March 28, 2002
PORT WASHINGTON, N.Y. -- According to the Report on Eating Patterns in America, after nearly a decade of declines in the number of meals Americans prepared at home, that number inched up last year for the first time since the last recession in 1991-'92. The report was compiled by The NPD Group, Inc. and released Oct. 1.
The report indicated that Americans have cut back on restaurant meals, from 66 per person in 1999 to 64 in 2000. In addition, Americans are ordering fewer take-out meals each year, down from 73 per person in 1999 to 70 in 2000.
Contributing to the decline, the report said, is the growing abundance of easy-to-cook products, such as frozen entrees. The research revealed that, in 2000, 11.5 percent of dinners prepared included a frozen meal dish. That figure was up from 9.4 percent four years prior. Among those frozen dishes are frozen pizzas.
"Even in an economic downturn, people still want easy meals," said Harry Balzer, NPD vice president and author of this year's report. "During the early '90s, restaurants were the only place available for easy in-home meals ... that's not so today. Supermarkets these days do not look anything like the supermarkets of just 10 years ago.

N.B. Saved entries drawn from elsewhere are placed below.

Formula; Symmetry; Functional; Result
WTaCsN4; I-4, no. 82; ML-r²SCAN, averaged at 300 K, over all directions; avg. mh* 1.32 m₀
Si5O(VO4)6; R-3; ML-r²SCAN; hole effective mass mh* 5.1 m₀
Cr4Re3TePb4O24; C2, no. 5; ML-r²SCAN; hole effective mass mh* 7.4 m₀
CoTl2GeO6; R3, no. 146; ML-r²SCAN+U; hole effective mass mh* 4.0 m₀
K4Si16SeBrClO31; R3m, no. 160; ML-r²SCAN+rVV10; hole effective mass mh* 12.6 m₀
RuZn2Zr3Sr3O12; Cm, no. 8; ML-r²SCAN; hole effective mass mh* 6.0 m₀
ScNaK2As2; Ibam, no. 72; ML-r²SCAN+rVV10; hole effective mass mh* 1.32 m₀
Tl4GeCl6; R-3c, no. 167; ML-r²SCAN+rVV10; hole effective mass mh* 1.34 m₀
Ba2TlSbO6; C2/m, no. 12; ML-r²SCAN; hole effective mass mh* 1.31 m₀
AlBaRbH6; F-43m, no. 216; ML-r²SCAN; hole effective mass mh* 1.09 m₀
CsTiAt3; P21; ML-r²SCAN+rVV10; hole effective mass mh* 10.2 m₀
C14H12S2; P-1, no. 2; ML-r²SCAN+rVV10; hole effective mass mh* 4.8 m₀
Ca2SrK12Cl18; Cmcm, no. 63; ML-r²SCAN; hole effective mass mh* 8.4 m₀
PdTiBa6O10; I4/mcm, no. 140; ML-r²SCAN; hole effective mass mh* 2.29 m₀
C7H15NO5; P2_1, no. 4; ML-r²SCAN; hole effective mass mh* 9.7 m₀
Na2AgHF4; Pnma; ML-r²SCAN+rVV10; hole effective mass mh* 12.3 m₀
cadmium selenide; F-43m, no. 216; ML-r²SCAN, without spin-orbit coupling, averaged at 300 K, over all directions; avg. mh* 0.76 m₀
zirconium phosphate sulfate; Cc, no. 9; ML-r²SCAN; hole effective mass mh* 6.3 m₀
Ag4Cu2Mn3SO12; C2/m, no. 12; ML-r²SCAN; hole effective mass mh* 2.71 m₀
Ni3Mg2La5B15O35; P-1, no. 2; ML-r²SCAN; hole effective mass mh* 16.2 m₀
OsCuKI6; C2, no. 5; ML-r²SCAN+rVV10; hole effective mass mh* 2.43 m₀
HfCe2Rb2S6; P2_1/m, no. 11; ML-r²SCAN+rVV10; hole effective mass mh* 46 m₀
C16H12CdN2O8; P2/c; ML-r²SCAN+rVV10; hole effective mass mh* 8.3 m₀
B10H4Br2N4S4; P2_12_12_1, no. 19; ML-r²SCAN+rVV10; hole effective mass mh* 2.57 m₀
ZnBa2Se3; Pnma, no. 62; ML-r²SCAN+rVV10; hole effective mass mh* 1.07 m₀
C28H28CoN14; P-1, no. 2; ML-r²SCAN+rVV10; hole effective mass mh* 18.2 m₀
Co2FeSiO6; R3; ML-r²SCAN+U; hole effective mass mh* 5.9 m₀
Bi2OTe2; C2/m, no. 12; ML-r²SCAN+rVV10; hole effective mass mh* 0.56 m₀
La3O3(O2)2; C2/m; ML-r²SCAN; hole effective mass mh* 3.9 m₀
TlBe2BO3F2; P2_1, no. 4; ML-r²SCAN; hole effective mass mh* 2.75 m₀
ThK2Cl6; P2_1/c, no. 14; ML-r²SCAN+rVV10; hole effective mass mh* 8.7 m₀
CaAl4O7; C2/c; ML-r²SCAN; hole effective mass mh* 2.43 m₀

"Every economic change, up or down, results in new and unforeseeable patterns of behavior and this economic disruption will be no different."
The report was based on more than 30 research studies of daily food and beverage consumption habits of 5,000 Americans. The studies used for this analysis included proprietary daily food diaries, retail sales, kitchen audits, restaurant sales, food safety concerns, appliance and cookware sales, nutritional concerns and others.